Billionaire hedge fund leader Daniel Loeb is increasing his wager against the stock market, according to a report by CNBC. Loeb's hedge fund, Third Point, suffered losses in two of its flagship funds last quarter, and Loeb is aiming to increase short positions that brought positive returns early in the year. While Loeb did not indicate exactly how his bets would change in the immediate future, he suggested that the increase will come in "fundamental single names."
Loeb explained his decision by commenting on the "important shift in markets" that took place in the first quarter of the year. Loeb revealed his plans to increase his short portfolio on an earnings call for Third Point Reinsurance, which posted a loss of 26 cents per share in the first quarter of the year. Loeb continued by saying that "investors have become increasingly concerned about multiples, particularly since after many years of low rates, there finally was an alternative to equities in the form of relatively riskless two-year money." Rising bond yields has proven to be one of the biggest market movers early in 2018.

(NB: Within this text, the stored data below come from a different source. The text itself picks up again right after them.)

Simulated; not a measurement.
{"formula": "EuBiW2O9", "space_group": "Pnma", "property": "a calculation that gave no result", "of": {"calculation": "magnetocrystalline anisotropy", "settings": {"functional": "r2SCAN", "self-consistent": true}}, "method": {"name": "magnetocrystalline anisotropy, for the crystal as relaxed in r²SCAN", "program": "dft"}, "notes": ["The remaining notes are on the crystal's structure and ground state.", "r²SCAN puts Eu's filled 4f levels too high, which narrows the gap of a compound of divalent Eu or closes it, and its volume can be 5% too small. It also binds trivalent Eu too weakly, by about 0.6 eV for each Eu atom beyond its usual error, in our test against measurement.", "Beside the open 4f shell of trivalent Ce, Eu or Yb, the gap in r²SCAN usually opens at the 4f levels, and was 4 to 8 times too narrow in our tests on five oxides.", "r²SCAN can choose the wrong magnetic order, or give one to a crystal that really has none."], "caution": "The crystal's structure or ground state is in some doubt; see the notes after the results.", "structure": {"cell": {"a": 32.385, "b": 5.664, "c": 3.994}, "sites": [["Eu", "4c", 0.1671, 0.25, 0.2326], ["Bi", "4c", 0.0274, 0.25, 0.8008], ["W", "4c", 0.2942, 0.25, 0.2965], ["W", "4c", 0.4217, 0.25, 0.7946], ["O", "4c", 0.2404, 0.25, 0.2243], ["O", "4c", 0.298, 0.25, 0.7424], ["O", "4c", 0.4275, 0.25, 0.2406], ["O", "8d", 0.0284, 0.5225, 0.234], ["O", "8d", 0.1117, 0.5036, 0.2334], ["O", "8d", 0.1784, 0.0243, 0.729]], "relaxed_in": "r²SCAN", "starting_structure": "a measured one from the Crystallography Open Database"}, "ground_state": {"method": "r²SCAN", "program": "dft", "energy_above_hull_meV_per_atom": 0, "magnetic_order": "ferromagnetic", "kind_of_order_is_decided_in_this_method": false}, "notes_on_the_results": {"notes": ["The anisotropy is not settled, since the spins' response to spin–orbit coupling comes out unstable. An unstable response may be the method's fault, or the calculated collinear order may be no minimum.", "The remaining notes are on the crystal's structure and ground state.", "Its Eu has a moment of about 6 μB, which marks it as trivalent, or nearly so. The real trivalent ion has no moment in its ground state, since its orbital moment, which is left out here, cancels its spin. r²SCAN also puts its one empty majority-spin 4f level at or just above the Fermi level, which closes any real gap or makes it far too narrow.", "The magnetic order is undecided, since the lowest states are too close to rank with confidence.", "The ground state's band edges weren't searched for again with spin–orbit coupling, so its gap with that may be too wide."]}, "run_times": {"this_calculation": ["r²SCAN single point with force-theorem magnetic anisotropy, stopped by an error, 3 runs (52 atoms, 35 k-points, spin-polarised): 4.1 to 7.2 min each on 16 vCPUs, summing to 16 min."]}}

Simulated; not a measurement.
{"formula": "Y3Ga5O12", "space_group": "Ia-3d", "property": "the elastic constants, and the bulk, shear and Young's moduli, in a hybrid", "method": {"name": "small strains in a hybrid, starting from the crystal as relaxed in B3LYP", "program": "dft", "run_in": "B3LYP", "as_run": ["The DFT code strained the relaxed crystal in B3LYP. Its stresses are corrected for a coarse k-mesh by runs of r²SCAN."], "in_general": "The crystal is strained slightly along each independent direction, in the hybrid that relaxed it and its own magnetic order. Each cell's atoms are relaxed on a coarse k-mesh, and r²SCAN's change of stress on a fine one corrects for that, except in a magnetic or correlated insulator, or where a strain nearly closes r²SCAN's gap. The moduli are Hill's means at 0 K. The DFT code relaxes the crystal and each strained cell's atoms, and gives the stresses. Our own scripts combine them and fit the constants."}, "notes": ["The DFT code strained the relaxed crystal in B3LYP. Its stresses are corrected for a coarse k-mesh by runs of r²SCAN."], "values": {"bulk_modulus_in_GPa": 164, "shear_modulus_in_GPa": 88, "Young's_modulus_in_GPa": 224}, "structure": {"cell": {"a": 12.385}, "sites": [["Y", "24c", 0.125, 0, 0.25], ["Ga", "16a", 0, 0, 0], ["Ga", "24d", 0.375, 0, 0.25], ["O", "96h", 0.0273, 0.0546, 0.6504]], "relaxed_in": "B3LYP", "starting_structure": "a measured one from the Crystallography Open Database"}, "notes_on_the_results": {"notes": ["Elastic constants in GPa (atoms relaxed under strains of about 1%): C₁₁ = 272, C₁₂ = 110, C₄₄ = 93.5.", "A polycrystal, by Hill's mean: bulk modulus 164 GPa, shear modulus 88.3 GPa, Young's modulus 224 GPa, Poisson's ratio 0.27.", "Held at the hybrid's lattice and not its own, and with its atoms relaxed, r²SCAN gives a bulk modulus of 156 GPa and a shear modulus of 86.4 GPa."]}, "run_times": {"this_calculation": ["r²SCAN relaxation in a fixed cell for the elastic constants, 3 runs (80 atoms, 3×3×3 k-mesh): from 42 s (5 steps) to 58 s (4 steps) on 16 vCPUs, summing to 2.5 min.", "B3LYP relaxation in a fixed cell for the elastic constants, 2 runs (80 atoms, 2 k-points, 3 steps): 48 to 51 s each on 16 vCPUs (Intel Xeon).", "r²SCAN single point for the elastic constants, 2 runs (80 atoms, 2 k-points): 14 s each on 4 vCPUs (AMD EPYC).", "r²SCAN single point for the elastic constants, 2 runs (80 atoms, 3×3×3 k-mesh): 14 to 25 s each on 16 vCPUs (AMD EPYC).", "Together these used 78 vCPU-minutes."]}}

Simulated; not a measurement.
{"formula": "K2EuGeSe5", "space_group": "P2_1/c", "property": "band gap", "method": {"name": "HSE06, without phonons or spin–orbit coupling", "program": "our DFT code", "known_error": "In our tests on three rock-salt chalcogenides of divalent europium, HSE06's gap was 1 to 1.5 eV narrower than the measured one, and we have no test on its other compounds."}, "notes": ["With divalent europium this gap depends on the code: VASP's is usually about 0.3 eV narrower than our DFT code's.", "HSE06's band edges were sought on its k-mesh, at points where the ground state's bands lie at or near their edges, and where its own levels pointed to a narrower gap. So a place that symmetry doesn't fix is usually taken from those bands, and is only rough.", "HSE06 with spin–orbit coupling isn't set up here for magnets.", "Coordinates of k are in the reciprocal axes of the conventional cell.", "The remaining notes are on the crystal's structure and ground state.", "r²SCAN can make the volume of a compound of divalent Eu 5% too small.", "r²SCAN puts europium's filled 4f states too high, so the real gap may be much wider than r²SCAN's.", "r²SCAN+rVV10 can choose the wrong magnetic order, or give one to a crystal that really has none."], "caution": "The crystal's structure or ground state is in some doubt; see the notes after the results.", "structure": {"cell": {"a": 11.747, "b": 9.885, "c": 8.801, "beta": 90.51}, "sites": [["K", "4e", 0.0417, 0.2042, 0.0223], ["K", "4e", 0.1985, 0.5496, 0.8705], ["Eu", "4e", 0.4844, 0.2283, 0.1029], ["Ge", "4e", 0.2525, 0.0175, 0.7985], ["Se", "4e", 0.0687, 0.5123, 0.1979], ["Se", "4e", 0.2531, 0.6425, 0.5037], ["Se", "4e", 0.2894, 0.2425, 0.8662], ["Se", "4e", 0.4066, 0.537, 0.1355], ["Se", "4e", 0.4181, 0.5649, 0.67]], "relaxed_in": "r²SCAN+rVV10", "starting_structure": "a measured one from the Crystallography Open Database"}, "values": {"band_gap_eV": 1.66, "gap_type": "direct", "valence_top_at": "near k = (0.18, 0, 0.29)", "conduction_bottom_at": "near k = (0.18, 0, 0.29)", "least_direct_gap_eV": 1.66, "band_gap_with_spin_orbit_eV": null}, "measured": ["Measured: band gap 1.84 eV (monoclinic)."], "ground_state": {"method": "r²SCAN+rVV10", "program": "our DFT code", "energy_above_hull_meV_per_atom": 17, "band_gap_eV": 0.28, "magnetic_order": "ferromagnetic", "kind_of_order_is_decided_in_this_method": false}, "notes_on_the_results": {"notes": ["Both edges belong to the majority spin.", "The valence bands are as high at the zone-boundary point k = (0, 0.5, 0), to within 0.01 eV.", "The remaining notes are on the crystal's structure and ground state.", "The magnetic order is undecided, since the lowest states are too close to rank with confidence."]}, "run_times": {"this_property": ["Our DFT code, HSE06 single point with band energies (36 atoms, 4 k-points, bands at 7 k-points, spin-polarised): 5.0 min on 32 vCPUs (Intel Xeon)."]}}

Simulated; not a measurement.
{"formula": "Ba2Sr3As3", "space_group": "P6_3/mcm", "property": "plasma frequency and Fermi velocity", "method": {"name": "r²SCAN+rVV10", "program": "The DFT code and BoltzTraP2 26.3.1", "known_error": "In our tests on 28 metals, its plasma frequencies missed the measured ones by 13% in the median and were mostly too high, most of all in the magnets Fe and FeSn, at 1.7 and 2.6 times the measured."}, "notes": ["BoltzTraP2 interpolated the bands from 98 irreducible k-points. The sums over the Fermi surface are at 300 K, without spin–orbit coupling. The plasma frequency is Drude's, unscreened. All electrons are taken to have one mean free path λ, which isn't calculated. Correlations that make electrons heavier are left out.", "These are the figures of the magnetic order that is given, and can change much with that order."], "caution": "Some of these results are doubtful; see the notes after them.", "structure": {"cell": {"a": 9.171, "c": 7.478}, "sites": [["Ba", "4d", "1/3", "2/3", 0], ["Sr", "6g", 0.2552, 0, 0.25], ["As", "6g", 0.6139, 0, 0.25]], "relaxed_in": "r²SCAN+rVV10", "starting_structure": "a calculated one from the Alexandria database"}, "values": {"plasma_frequency_eV": 0.73, "rms_fermi_velocity_1e5_m_per_s": 2.61, "resistivity_times_mean_free_path_1e-16_ohm_m2": 261, "lowest_plasma_frequency_eV": 0.52, "highest_plasma_frequency_eV": 1.03, "resistivity_times_mean_free_path_along_best_axis_1e-16_ohm_m2": 150, "resistivity_times_mean_free_path_along_worst_axis_1e-16_ohm_m2": 417, "spin_polarisation_of_current_percent": -28}, "ground_state": {"method": "r²SCAN+rVV10", "program": "dft", "energy_above_hull_meV_per_atom": 20, "magnetic_order": "ferromagnetic", "kind_of_order_is_decided_in_this_method": false}, "notes_on_the_results": {"notes": ["The plasma frequency is 0.52 eV in the ab plane and 1.03 along c, with a root mean square of 0.73.", "The resistivity times λ is 417 × 10⁻¹⁶ Ω m² in the ab plane and 150 along c, with a harmonic mean of 261.", "The mean plasma frequency is 0.44 eV for the majority spin and 0.58 eV for the minority spin, which add in squares. In these sums the two spins have 0.06 and 0.04 states per eV and atom, with root-mean-square velocities of 1.97 and 3.45 × 10⁵ m/s. With one relaxation time, the current's spin polarisation is 28%, in favour of the minority spin.", "In this method it has few carriers, whose number rests on a slight overlap of the bands, so these figures are only rough.", "The remaining notes are on the crystal's structure and ground state.", "The magnetic order is undecided, since a rougher run with opposed spins, which are slight within the atomic spheres, ended near or below parallel spins and wasn't followed up. DFT often gives a metal weak moments that the real one lacks, so this one's may not be real."]}, "run_times": {"this_property": ["r²SCAN+rVV10 single point with band energies, 5 runs (16 atoms, 252 k-points, spin-polarised): from 15 s (bands at 20 k-points) to 1.7 min (bands at 320 k-points) on 16 vCPUs (AMD EPYC), summing to 5.0 min.", "BoltzTraP2, band interpolation and Boltzmann transport, 3 runs (16 atoms): from 2 s (5 bands, 20 irreducible k-points) to 3 s (6 bands, 40 irreducible k-points) on 4 vCPUs (AMD EPYC), summing to 7 s.", "Together these used 80 vCPU-minutes."]}}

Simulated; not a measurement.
{"formula": "MgBe2Se3", "space_group": "Cc", "property": "band gap under pressure", "method": {"name": "r²SCAN, from cells of slightly less and more volume with the shape and atoms relaxed, at 0 K", "program": "dft", "known_error": "In our tests of r²SCAN on nine mostly stiff crystals without moments, the gap's dE/d ln V was on average 1.0 eV from the measured one and its dE/dP 7 meV per GPa, though a soft crystal's error per GPa can be many times that."}, "notes": ["The remaining notes are on the crystal's structure and ground state.", "The gap in r²SCAN is typically 20 to 30% too narrow, by our tests."], "values": {"gap_slope_with_pressure_meV_per_GPa": -30.8, "gap_slope_with_log_volume_eV": 2.07, "least_direct_gap_slope_with_log_volume_eV": 1.8, "hydrostatic_bulk_modulus_GPa": 67.0}, "structure": {"cell": {"a": 6.624, "b": 11.589, "c": 6.565, "beta": 108.44}, "sites": [["Mg", "4a", 0, 0.0877, 0], ["Be", "4a", 0.0024, 0.4167, 0.9946], ["Be", "4a", 0.4961, 0.2431, 0.9937], ["Se", "4a", 0.3549, 0.3986, 0.0964], ["Se", "4a", 0.3594, 0.2315, 0.6274], ["Se", "4a", 0.4054, 0.0803, 0.1305]], "relaxed_in": "r²SCAN", "starting_structure": "a calculated one from the Alexandria database"}, "ground_state": {"method": "r²SCAN", "program": "dft", "energy_above_hull_meV_per_atom": 51, "band_gap_eV": 3.18, "magnetic_order": "none"}, "notes_on_the_results": {"notes": ["With 2% less and more volume (steps of 0.02 in ln V), and the shape and atoms relaxed, the pressure changes by +1.39 and −1.29 GPa, which is a bulk modulus of 67.0 GPa. Each 1% of volume changes a by 0.34%, b by 0.30% and c by 0.37%, and the angles too.", "The r²SCAN gap changes by −43 meV when squeezed and by +40 meV when stretched, so dE/d ln V is 2.07 eV and dE/dP is −30.8 meV per GPa.", "The least direct gap changes by −37 meV when squeezed and by +35 meV when stretched, so its dE/d ln V is 1.80 eV and its dE/dP is −26.9 meV per GPa."]}, "run_times": {"this_property": ["r²SCAN relaxation in a fixed cell, 7 runs (12 atoms, 192 k-points): from 20 s (1 step) to 38 s (3 steps) on 16 vCPUs (AMD EPYC), summing to 3.2 min.", "r²SCAN single point with band energies, 3 runs (12 atoms, 36 k-points): from 20 s (bands at 44 k-points) to 24 s (bands at 58 k-points) on 4 vCPUs (AMD EPYC), summing to 67 s.", "Together these used 55 vCPU-minutes."]}}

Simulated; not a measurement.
{"formula": "B2TeO6", "space_group": "P2_1/c", "property": "Bader charges", "method": {"name": "r²SCAN, with Bader's analysis of the density", "program": "our DFT code", "known_error": "In our tests on over 100 crystals, our DFT code's and VASP's mean charges of an element differed by 0.01 e in the median, and by about 0.3 e at most, in perchlorates, where our DFT code's match a calculation with all the electrons."}, "notes": ["Sites are numbered by element in the order of the structure's list, and are given only where an element's atoms differ by 0.05 e or more.", "A Bader charge is not an oxidation state: in a salt it's usually smaller, and in an alloy it also counts how the atoms share the space.", "Our own script averages the atoms' charges, and gives any maximum of the density on a bond between two like atoms of a non-metal or metalloid to those atoms.", "The values leave out spin–orbit coupling.", "The remaining notes are on the crystal's structure and ground state.", "The gap in r²SCAN is typically 20 to 30% too narrow, by our tests."], "structure": {"cell": {"a": 5.195, "b": 8.737, "c": 11.064, "beta": 101.9}, "sites": [["B", "4e", 0.0004, 0.2213, 0.1151], ["B", "4e", 0.4483, 0.6238, 0.1364], ["Te", "4e", 0.4349, 0.7083, 0.8674], ["O", "4e", 0.0789, 0.6314, 0.8612], ["O", "4e", 0.2161, 0.6235, 0.4048], ["O", "4e", 0.2493, 0.1739, 0.1156], ["O", "4e", 0.3557, 0.7441, 0.1944], ["O", "4e", 0.4395, 0.0202, 0.6846], ["O", "4e", 0.4428, 0.1507, 0.4641]], "relaxed_in": "r²SCAN", "starting_structure": "a calculated one from the Alexandria database"}, "values": {"mean_charges_e": {"B": 2.42, "Te": 3.53, "O": -1.4}, "charges_of_unlike_sites_e": {"O1": -1.39, "O2": -1.35, "O3": -1.4, "O4": -1.41, "O5": -1.39, "O6": -1.44}, "mean_basin_volumes_Å3": {"B": 1.7, "Te": 8.5, "O": 16.9}}, "ground_state": {"method": "r²SCAN", "program": "our DFT code", "energy_above_hull_meV_per_atom": 114, "magnetic_order": "none"}, "notes_on_the_results": {"notes": ["The basins leave out 8% of the cell, where the density is under 0.001 electrons per bohr³."]}, "run_times": {"this_property": ["Our DFT code, r²SCAN single point with Bader charges (36 atoms, 84 k-points): 26 s on 16 vCPUs (Intel Xeon)."]}}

Offshore, Ultra Funds Post Losses
Two flagship funds from Third Point, the Offshore Fund and the Ultra Fund, each posted losses for the first quarter. According to a letter to clients sent last week, the Offshore Fund fell by 0.6% and the levered Ultra Fund dipped by 1.5% during that period. For 2017, Loeb's fund struggled as well; his firm posted gains of 18.1% for the year, which lagged behind the S&P 500's total gain of 21.8%. At the same time, Loeb indicated that the reinsurance portfolio fell by 0.2% in the first quarter of the new year; this figure managed to outperform the S&P 500, which fell by 0.8% during that same time period.
Loeb's change is likely because of the success of an equity short allocation, which managed to return 2.4%. He said his firm intends "to further increase short exposure to fundamental single names and quantitative-derived baskets in 2018, and less on market hedges to dampen volatility and reduce net exposure." Loeb, like many other money managers, tends to favor periods of market volatility because of the pricing opportunities these times offer. "Looking ahead, we still see S&P growth in the U.S. supported by fiscal stimulus in 2018," he explained, adding that "we remain focused on maintaining a portfolio that can deliver compelling risk-adjusted returns across market cycles and will opportunistically adjust the portfolio across expected further waves of volatility." At the same time, Loeb and his team will monitor the economy for signs of a recession, although they don't expect that there are signs of a recession approaching for the time being.